Tributes to 'backbone' of New Forest Cricket Club Association, Ray Mortimer
RAY Mortimer, described as the “backbone of the New Forest Cricket Club Association”, has died aged 84.
Ray did an enormous amount of work behind the scenes for local cricket – helping to amalgamate the New Forest Cricket Club Association (NFCCA) into the Hampshire Cricket League, and he spent spells as NFCCA chair, secretary, competition secretary and fixture secretary.
He was elected as president in 2018 when he retired from its committee, which was a role he continued until his passing.
NFCCA secretary Alan Sturgess added: “Ray was the backbone of the NFCCA for many years.
The association could have folded once the New Forest leagues were amalgamated into the Hampshire pyramid system without his energy and enthusiasm.
“He was passionate about local cricket and cricket being played on the Forest grounds.”
Ray was a mainstay for Woodgreen Cricket Club, having moved to the village in the mid-1980s, twice winning its Tony Angel Clubperson of the Year award and acting as a trustee, umpire and groundsman, having played for the club until he was well past retirement age.
Ray’s most cherished cricketing memory was taking a hat-trick bowling for Woodgreen at the ripe old age of 70.
A cricket fanatic, Ray had been a very capable player in his youth, turning out for top sides in Somerset and North Devon.
He spent his longest spell with Woodgreen and loved the club so much his last request – for his club cap to be carried atop of his coffin – will be honoured at his funeral.
Ray was also well known in the village for his stints on Woodgreen Parish Council and the village’s Neighbourhood Watch group.
Born in Stratford, Ray was evacuated to Swindon during the war aged just three and lived with a family who adopted him when he was 12.
He studied at a grammar school, achieved seven O-levels, and first worked for Great Western Railway.
Ray did his National Service at Lineham, Wiltshire, where he was a meteorologist before working for Pressed Steel as a consultant and as a milkman and window cleaner.
In 1961 he joined the Prudential insurance company, a place where he spent more than three decades working and also met his beloved wife, Lucy.
The pair married in 1964 in a church at Chiseldon, Swindon, and were devoted to each other.
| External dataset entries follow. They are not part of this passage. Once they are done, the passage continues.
Simulation summary

## CuIr2Ca2 (space group Immm, no. 71)
r²SCAN results
median phonon energy weighted by contribution to the resistivity at 77 K: 12 meV

## ordered Sr0.75Ca0.25S (space group Cmmm, no. 65), mobile holes (h⁺)
HSE06+SOC results
maximum PF/τ at 300 K: 10 ×10¹⁰ W/(m K² s)
maximum PF/τ at 600 K: 32 ×10¹⁰ W/(m K² s)
maximum PF/τ at 900 K: 55 ×10¹⁰ W/(m K² s)

## YCuSeS (space group P3m1)
r2SCAN+SOC results
Seebeck coefficient S (undoped, DOS scattering, 900 K): 501 uV/K

## SnMgCu2S4 (space group I-42m, no. 121)
r²SCAN results
remark: without LO-TO splitting
ω_max(Γ): 367 cm-1

## TaBiO4 (space group Pnc2, no. 30)
r²SCAN results
hole–LO-phonon Fröhlich coupling αh: 3.06
binding energy of the hole polaron: 197 meV
m* (hole polaron): 2.9 mₑ
mean polar LO phonon energy: 62 meV

## ordered W0.75Mo0.25 (space group Fm-3m, no. 225)
PBEsol+SOC results
maximum phonon energy: 31 meV

## Y3Ag3HfSe8 (space group R-3m)
r2SCAN+rVV10 results
remark: has imaginary modes; without LO-TO splitting
ω_max(Γ): 214 cm-1

## ordered Mg0.2Cd0.8S (space group I-4, no. 82), conduction electrons
HSE06+SOC results
thermopower at 900 K for a doping level of 1e+18 cm⁻³: -435 uV/K
thermopower at 900 K for a doping level of 1e+19 cm⁻³: -242 uV/K
thermopower at 900 K for a doping level of 1e+20 cm⁻³: -90 uV/K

DFT results

formula & space group & case & functional & result & experiment \\
\hline
Fe2 O4 Y1 & No. 5 & - & r2SCAN & largest spin moment on one atom 3.950 μB & - \\
calcite-type manganese(II) carbonate & - & -1.5% biaxial strain in the (10-10) plane, other dimensions held & PBE & largest spin moment on one atom 4.375 μB; energy relative to the unstrained cell 3.861 meV/atom; mean in-plane stress, positive in tension -3.582 GPa & unstrained MnCO3 (calcite, R-3c): ordered moment = 5 μB (for Mn) \\
KBiRu2O6 & Imm2 & -4.5% uniaxial strain along [001] & HSE06 & largest spin moment on one atom 1.428 μB & - \\
B2 Fe1 N3 & No. 155 & - & r2SCAN & largest spin moment on one atom 1.771 μB & - \\
lithium metavanadate & No. 15 & - & r2SCAN & largest spin moment on one atom 0.000 μB & - \\
Ba4FeNiO8 & Pc & +1.5% biaxial strain in the (001) plane & PBE & largest spin moment on one atom 2.578 μB; energy relative to the unstrained cell 1.011 meV/atom; mean in-plane stress, positive in tension 0.999 GPa & - \\
Fe5 Na1 O18 Ta4 & No. 8 & - & r2SCAN & largest spin moment on one atom 4.080 μB & - \\
Cl6 Cr1 V1 & - & freestanding sheet & HSE06 & largest spin moment on one atom 3.000 μB & - \\
O7 P2 V1 & No. 14 & -0.8% biaxial strain in the (001) plane & PBEsol & largest spin moment on one atom 0.802 μB; energy relative to the unstrained cell 0.703 meV/atom; mean in-plane stress, positive in tension -1.102 GPa & - \\
Y4Fe9Si5 & R3m & - & PBE & largest spin moment on one atom 1.700 μB & - \\
Fe1 Ni1 O2 & No. 12 & +1% uniaxial strain along [010] & PBE+U & largest spin moment on one atom 3.535 μB & - \\
K2CuCl4 & P4/mmm & on the lattice of K2PdCl4 & r2SCAN & largest spin moment on one atom 0.556 μB & - \\
europium titanium oxide & No. 221 & +1% uniaxial strain along [110] & PBE & largest spin moment on one atom 6.497 μB; energy relative to the unstrained cell 0.816 meV/atom; uniaxial stress, positive in tension 2.406 GPa & - \\
Hf1 O4 V1 & No. 115 & - & PBEsol+U & largest spin moment on one atom 1.111 μB & - \\
Cd1 Mn1 O6 Ti2 & No. 146 & +3.6% shear strain between [11-20] and [0001] & PBE & largest spin moment on one atom 3.987 μB; energy relative to the unstrained cell 1.732 meV/atom; shear stress 1.331 GPa & - \\
chromium phosphorus tetrasulfide & No. 12 & - & r2SCAN+rVV10 & largest spin moment on one atom 2.992 μB & ordered moment = 2.8 μB (for Cr, 3 K, neutron powder diffraction) \\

Lucy said: “I have had letters and cards and they all say what a lovely guy Ray was.
“He really just was a nice guy and a great all round sportsman.
“He loved all sports, football, cricket, golf, but especially cricket – that was his life, really.”
The Hampshire Cricket Board said in a statement: “Ray was a great champion of cricket in the New Forest, not just in terms of playing and organising, but also for looking forward to see what might need to be done to secure the future of Forest clubs.
“Many clubs based in small towns and villages had little right of tenure on their grounds and consequently limited opportunity to make improvements or to secure grant aid.
“Ray was tireless in his efforts to bring these problems to light, and point to the need for change.”